Statements & Remarks

Remarks by Deputy Secretary of the Treasury Wally Adeyemo Before the Treasury Advisory Committee on Racial Equity

As Prepared for Delivery

Good afternoon, everyone. It’s a pleasure to be here with all of you. I want to thank Counselor for Racial Equity Janis Bowdler for convening us here today. And thank you to Chair Mayor Michael Nutter, Vice Chair Felicia Wong, and the subcommittee chairs for all of your work to prepare the Committee for this meeting.

As you can tell, the Committee’s impact has already been felt across the Treasury Department. You are helping us evaluate and update a range of the Department’s policies and programs, from our procurement contracts to IRS modernization to the implementation of the Inflation Reduction Act (IRA).

In our time together today, I want to talk about our work in the broader context of the Biden-Harris Administration’s Investing in America agenda. And I want to ask for your input and expertise as we try to think creatively about what tools we have at our disposal to advance equity in this context.

Here at the Treasury Department, much of our work is guided by what Secretary Yellen calls “modern supply side economics.” When we invest in marginalized communities that have been left behind, we not only lift them up—we make our entire country more prosperous. Our public sector investments are catalyzing major build-outs in infrastructure, clean energy, semiconductors, and biotechnology. When we place equity at the ground floor of these growing sectors, we make a down payment that will yield enormous dividends in the decades to come.

We already know that the Inflation Reduction Act is multiplying clean energy investment in areas of greatest need. According to our research, 86% of clean investment dollars announced since the IRA passed are in counties with below-average college graduation rates. The IRA is not only a driver of the level of investment, but of where it’s going: the share of clean investment dollars going to low-income counties rose by 10 percentage points after the passage of the IRA.
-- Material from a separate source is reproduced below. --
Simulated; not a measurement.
{"formula": "AgMnS2", "space_group": "C2/m", "property": "band gap", "method": {"name": "HSE06, without phonons or spin–orbit coupling", "program": "dft", "known_error": "In our tests HSE06 left no gap in two magnets that are measured to have one of about 1 eV or more."}, "notes": ["The calculation keeps the crystal's symmetry, so it could miss a gap that needs orbitals or charges to order, or atoms to pair.", "The remaining notes are on the crystal's structure and ground state.", "Without a U, r²SCAN can turn an insulating sulfide or selenide with moments into a metal, as r²SCAN did GaV₄S₈ in our tests, though most such metals had no gap in HSE06 either.", "r²SCAN can give a metal moments that are too large, or that the real one lacks, and can choose the wrong order."], "caution": "The crystal's structure or ground state is in some doubt; see the notes after the results.", "values": {"band_gap_eV": 0.0}, "structure": {"cell": {"a": 5.976, "b": 3.658, "c": 7.672, "beta": 110.24}, "sites": [["Ag", "2a", 0, 0, 0], ["Mn", "2c", 0, 0, 0.5], ["S", "4i", 0.2463, 0, 0.3174]], "relaxed_in": "r²SCAN", "starting_structure": "a calculated one from the Alexandria database"}, "ground_state": {"method": "r²SCAN", "program": "dft", "energy_above_hull_meV_per_atom": 28, "band_gap_eV": 0.0, "magnetic_order": "antiferromagnetic"}, "notes_on_the_results": {"notes": ["The valence and conduction bands overlap, by at least 0.24 eV.", "The remaining notes are on the crystal's structure and ground state.", "The crystal's relaxation began in space group R-3m with 4 atoms in the primitive cell, and didn't keep that symmetry.", "The pattern of the opposed spins is in doubt, since the order that was lowest in rougher runs seems to lack a change of structure by which the ground state gained.", "Against the structure on which the magnetic orders were first compared, the lowest one's relaxation strains the crystal by up to 11.9% and shifts atoms by up to 0.22 Å."]}, "run_times": {"this_property": ["HSE06 single point with band energies, 2 runs (8 atoms, 96 k-points, bands at 13 k-points, spin-polarised): 5.5 to 8.7 min each on 16 vCPUs (AMD EPYC).", "PBEsol+U single point, 2 runs (8 atoms, 18 k-points, spin-polarised): 5 to 6 s each on 4 vCPUs (AMD EPYC).", "PBEsol+U search for the lowest filling of the orbitals (8 atoms, 18 k-points, spin-polarised, light settings): 11 s on 4 vCPUs (AMD EPYC).", "Together these used 3.8 vCPU-hours."]}}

It’s critical that underserved communities have access to clean energy. But it’s also critical that they play an active role in building the new clean energy economy. Just this week, we announced with the IRS and the Department of Energy that we received more than 46,000 applications in the initial application round for a bonus credit program which creates additional incentives to construct solar and wind facilities that support low-income communities. We specifically designed this program to ensure that the communities most impacted by energy insecurity can fully participate, initially setting aside at least half the program’s capacity for clean energy projects operated by emerging market participants or located in the areas of greatest need. And the robust demand we’ve seen from these kinds of applicants highlight how our efforts are paying off. The IRS and the Department of Energy received many hundreds of applications for capacity allocations from facilities in counties with persistent levels of poverty.

We’re also centering equitable access in our investments in high-speed internet infrastructure. We know that the digital divide intersects with racial inequality, and that approximately forty percent of Black households lack access to high-speed fixed broadband. Treasury has not only awarded more than $8.5 billion for broadband, digital technology, and multi-purpose community center projects—but in accordance with our guidance, the states receiving these funds are also requiring service providers to participate in a new Affordable Connectivity Program that heavily discounts the cost of internet service.

Those are examples of where we’re digging deep, designing particular programs with equity at their core. But we’re also looking broadly: surveying the scope of what the Treasury Department does to think about how we can shape other policies and programs to equitably drive investment in the areas of greatest impact.

One example is the State Small Business Credit Initiative (SSBCI). Treasury is providing nearly $10 billion to states to increase small business’ access to capital. That includes $2.5 billion in funding and incentives to directly support underserved businesses and to jurisdictions that are successful in reaching underserved businesses.

But we know that pumping more resources into the system won’t alone bring about more equitable outcomes. We need to build out the pipeline to help workers in underserved communities enter high-growth sectors such as clean energy and semiconductor manufacturing. That’s why we recently announced a technical assistance competitive grant program through SSBCI to help very small and underserved businesses in those sectors get access to legal, accounting, and financial advisory services. And we’re working in parallel with private sector partners through the Economic Opportunity Coalition, including several first-mover companies that are committing to providing technical assistance to small and disadvantaged business in Investing in America industries.

One reason I’m proud of this effort is that it shows how we’re using our resources strategically, evaluating our programs in real time. And that is an area where your insight is incredibly valuable. We need your help to think about how we can stretch dollars further and target them more effectively. This is a moment of major changes in the structure of our economy, and we sit at a position of great leverage to reduce the racial wealth gap and bring a new generation of Americans into the middle class. Our investments are designed to ensure that no one is left behind in this transition to a cleaner, more resilient economy—and your advice is invaluable to helping us deliver on this goal. Thank you again.